Brief -
In the entries that follow, the lines from the one with "At the r²SCAN level, MgAl2O4" through the one with "(100)-oriented tetragonal MnFeAl2" are the ones to write out, exactly and with both ends included. Nothing else should appear.

Supplied records -

At the r2SCAN, against HSE06's band edges level, an interstitial F atom in tetragonal Ge2SiO6 (P4_2/mnm) shows a donor transition level below the conduction band minimum of 3.75 eV, an acceptor ionisation energy (EA − EV) of 1.82 eV and a distance of the deepest charge transition level from the closer band edge of 1.82 eV.
According to r²SCAN, orthorhombic Sc3SeS2 (Immm) has a density ρ of 4.14 g/cc, an energy relative to competing phases of 53 meV per atom, a cohesive energy of the solid of 5.42 eV per atom and a density of states at the Fermi level of 0.53 per eV per atom.
At the r2SCAN+rVV10 level, monoclinic Cd6Si2As5Cl5 (C2) shows a density ρ of 4.74 g/cc, an energy relative to competing phases of 30 meV per atom and a cohesive energy of the solid of 2.86 eV per atom.
At the r²SCAN level, MgAl2O4 (R3m) shows an average volume per atom of 9 Å^3/atom. In the lab, MgAl2O4 (Fd-3m) shows a volume of 9.45 Å³/atom (diffraction).
According to r2SCAN+U, orthorhombic V3PdZn4Mg24O32 (Immm) has a density ρ of 4.38 g/cc.
According to r²SCAN, adelite CaMgAsO5H has a net spin moment of 0.0 μB per atom.
According to r2SCAN+rVV10, an interstitial H atom in monoclinic Bi3In2Ba2 (C2/m) has a H-induced change in net cell magnetic moment (one atom added) of 0.00 Bohr magnetons.
According to a hydrogen-like model (on r2SCAN+rVV10's band mass), Cl on Se's site in Y7As3Se6 (C2/m) (remark: a hydrogen-like estimate) has a Cl donor ionization energy of 0.01 eV and a distance of the deepest charge transition level from the closer band edge of 0.01 eV.
At the r²SCAN level, hexagonal Al3MoHf2 (P6_3/mmc) shows a calculated bandgap of 0.0 eV.
According to r2SCAN with the RPA's correction, a neutral O vacancy in Sc6TeO12 (R-3) has a V_O formation energy (RPA-corrected) of 3.50 eV.
At the r²SCAN level, hexagonal Tm3Li4Sb2 (P-62m) shows a density ρ of 5.55 g/cc and an energy relative to competing phases of 366 meV per atom.
According to r²SCAN, tetragonal W2NdKO8 (I-4) has a density ρ of 6.53 g/cc and an energy relative to competing phases of 25 meV per atom.
According to r²SCAN, rhombohedral AlCa2SbO6(10-14) (R-3) has an E_surf of 1.6 J/m2.
According to r2SCANh, triclinic Ag23PbZnO32P7 (P1) has an average volume per atom of 14 Å^3/atom.
According to HSE06, cubic HfTh3O8 (Pm-3m) has a calculated minimum direct energy gap of 5.11 eV.
According to r²SCAN, tetragonal Sc2La2Si2B (I4/mmm) has a density ρ of 4.34 g/cc, an energy relative to competing phases of 142 meV per atom, a cohesive energy of the solid of 5.12 eV per atom and a density of states at the Fermi level of 0.45 per eV per atom.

Pd2NiTe2 (space group Ibam), (010) surface, 16.9 Å film / DFT (r2SCAN) / surface formation energy 0.2 J/m²
(100)-oriented tetragonal MnFeAl2 surface (space group I-4m2), 7.2 Å thin film / MACE-MPA-0 (machine-learned potential) / surface formation energy 1.9 J/m²
(110)-oriented monoclinic aluminium niobate surface (space group C2/m), 7.2 Å thin film / hybrid DFT (HSE06) / surface formation energy 0.8 J/m²
(001)-oriented monoclinic V4Rh surface (space group C2/m), 15.7 Å thin film / HISS (remark: doubtful: it includes the strain energy of another functional's geometry) / surface formation energy 3.0 J/m²
ScVO4 (space group P2/c), (010) surface, 10.4 Å film / PET-OMat-S (machine-learned potential) / surface formation energy 0.4 J/m²
Sr2GdO4 (space group Pbam), (010) surface, 15.1 Å film / MACE-MPA-0 (machine-learned potential) / surface formation energy 0.8 J/m²
(11-20)-oriented rhombohedral Y4CuZn2Ga surface (space group R-3m), 4.9 Å thin film / DFT (LDA) (remark: doubtful: it includes the strain energy of another functional's geometry) / surface formation energy 1.3 J/m²
In3Al2PSb4 (space group R3m), (11-20) surface, 8.8 Å film / DFT (r2SCAN) / surface formation energy 0.5 J/m²
Mg2In3 (space group R-3m), (0001) surface, 12.2 Å film / DFT (LDA) (remark: doubtful: it includes the strain energy of another functional's geometry) / surface formation energy 0.7 J/m²
(11-20)-oriented trigonal ordered In0.5Ga0.5P0.75As0.25 surface (space group P3m1), 8.0 Å thin film / PET-OMAD-S (machine-learned potential) / surface formation energy 0.6 J/m²
(100)-oriented tetragonal Ti2Co surface (space group I4/mcm), 8.7 Å thin film / hybrid DFT (HSE06) (remark: doubtful: it includes the strain energy of another functional's geometry) / surface formation energy 2.3 J/m²
(100)-oriented tetragonal RbK2PtO4 surface (space group I-4m2), 15.8 Å thin film / DFT-PBEsol / surface formation energy 0.5 J/m²
(010)-oriented orthorhombic ScZrGe4 surface (space group Amm2), 3.8 Å thin film / PET-MAD-S 1.6 (machine-learned potential) / surface formation energy 1.4 J/m²
(110)-oriented tetragonal AgCu2Zn3 surface (space group P4/mmm), 4.0 Å thin film / DFT (r2SCAN) / surface formation energy 1.2 J/m²
NbGeAs (space group P4/nmm), (100) surface, 10.7 Å film / r2SCAN+D3(BJ) / surface formation energy 2.0 J/m²
K2PdTe2 (space group Immm), (100) surface, 12.0 Å film / hybrid DFT (HSE06) (remark: doubtful: it includes the strain energy of another functional's geometry) / surface formation energy 0.6 J/m²
(100)-oriented monoclinic Sc2Te surface (space group C2/m), 22.5 Å thin film / HSE12s (remark: doubtful: it includes the strain energy of another functional's geometry) / surface formation energy 0.6 J/m²
(11-20)-oriented trigonal Ag3Cu2Al3 surface (space group P3m1), 7.1 Å thin film / DFT (LDA) (remark: doubtful: it includes the strain energy of another functional's geometry) / surface formation energy 1.4 J/m²
(11-20)-oriented trigonal BaVAsO6 surface (space group P312), 7.5 Å thin film / SevenNet-0 (machine-learned potential) / surface formation energy 0.4 J/m²
(100)-oriented tetragonal LaRh2Si2 surface (space group I4/mmm), 8.2 Å thin film / hybrid DFT (HSE06) (remark: doubtful: it includes the strain energy of another functional's geometry) / surface formation energy 1.7 J/m²
ZrPtSi (space group P63mc), (10-10) surface, 7.3 Å film / DFT-PBEsol / surface formation energy 2.3 J/m²
(100)-oriented tetragonal NaMgSb surface (space group P4/nmm), 11.5 Å thin film / DFT-PBEsol / surface formation energy 0.5 J/m²
(001)-oriented tetragonal Ag3Cu surface (space group P4/nmm), 15.3 Å thin film / DFT-PBEsol / surface formation energy 1.1 J/m²
Sr2Ni3 (space group P-3m1), (11-20) surface, 8.1 Å film / r2SCAN+rVV10 (remark: doubtful: it includes the strain energy of another functional's geometry) / surface formation energy 1.1 J/m²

Task answer -
At the r²SCAN level, MgAl2O4 (R3m) shows an average volume per atom of 9 Å^3/atom. In the lab, MgAl2O4 (Fd-3m) shows a volume of 9.45 Å³/atom (diffraction).
According to r2SCAN+U, orthorhombic V3PdZn4Mg24O32 (Immm) has a density ρ of 4.38 g/cc.
According to r²SCAN, adelite CaMgAsO5H has a net spin moment of 0.0 μB per atom.
According to r2SCAN+rVV10, an interstitial H atom in monoclinic Bi3In2Ba2 (C2/m) has a H-induced change in net cell magnetic moment (one atom added) of 0.00 Bohr magnetons.
According to a hydrogen-like model (on r2SCAN+rVV10's band mass), Cl on Se's site in Y7As3Se6 (C2/m) (remark: a hydrogen-like estimate) has a Cl donor ionization energy of 0.01 eV and a distance of the deepest charge transition level from the closer band edge of 0.01 eV.
At the r²SCAN level, hexagonal Al3MoHf2 (P6_3/mmc) shows a calculated bandgap of 0.0 eV.
According to r2SCAN with the RPA's correction, a neutral O vacancy in Sc6TeO12 (R-3) has a V_O formation energy (RPA-corrected) of 3.50 eV.
At the r²SCAN level, hexagonal Tm3Li4Sb2 (P-62m) shows a density ρ of 5.55 g/cc and an energy relative to competing phases of 366 meV per atom.
According to r²SCAN, tetragonal W2NdKO8 (I-4) has a density ρ of 6.53 g/cc and an energy relative to competing phases of 25 meV per atom.
According to r²SCAN, rhombohedral AlCa2SbO6(10-14) (R-3) has an E_surf of 1.6 J/m2.
According to r2SCANh, triclinic Ag23PbZnO32P7 (P1) has an average volume per atom of 14 Å^3/atom.
According to HSE06, cubic HfTh3O8 (Pm-3m) has a calculated minimum direct energy gap of 5.11 eV.
According to r²SCAN, tetragonal Sc2La2Si2B (I4/mmm) has a density ρ of 4.34 g/cc, an energy relative to competing phases of 142 meV per atom, a cohesive energy of the solid of 5.12 eV per atom and a density of states at the Fermi level of 0.45 per eV per atom.

Pd2NiTe2 (space group Ibam), (010) surface, 16.9 Å film / DFT (r2SCAN) / surface formation energy 0.2 J/m²
(100)-oriented tetragonal MnFeAl2 surface (space group I-4m2), 7.2 Å thin film / MACE-MPA-0 (machine-learned potential) / surface formation energy 1.9 J/m²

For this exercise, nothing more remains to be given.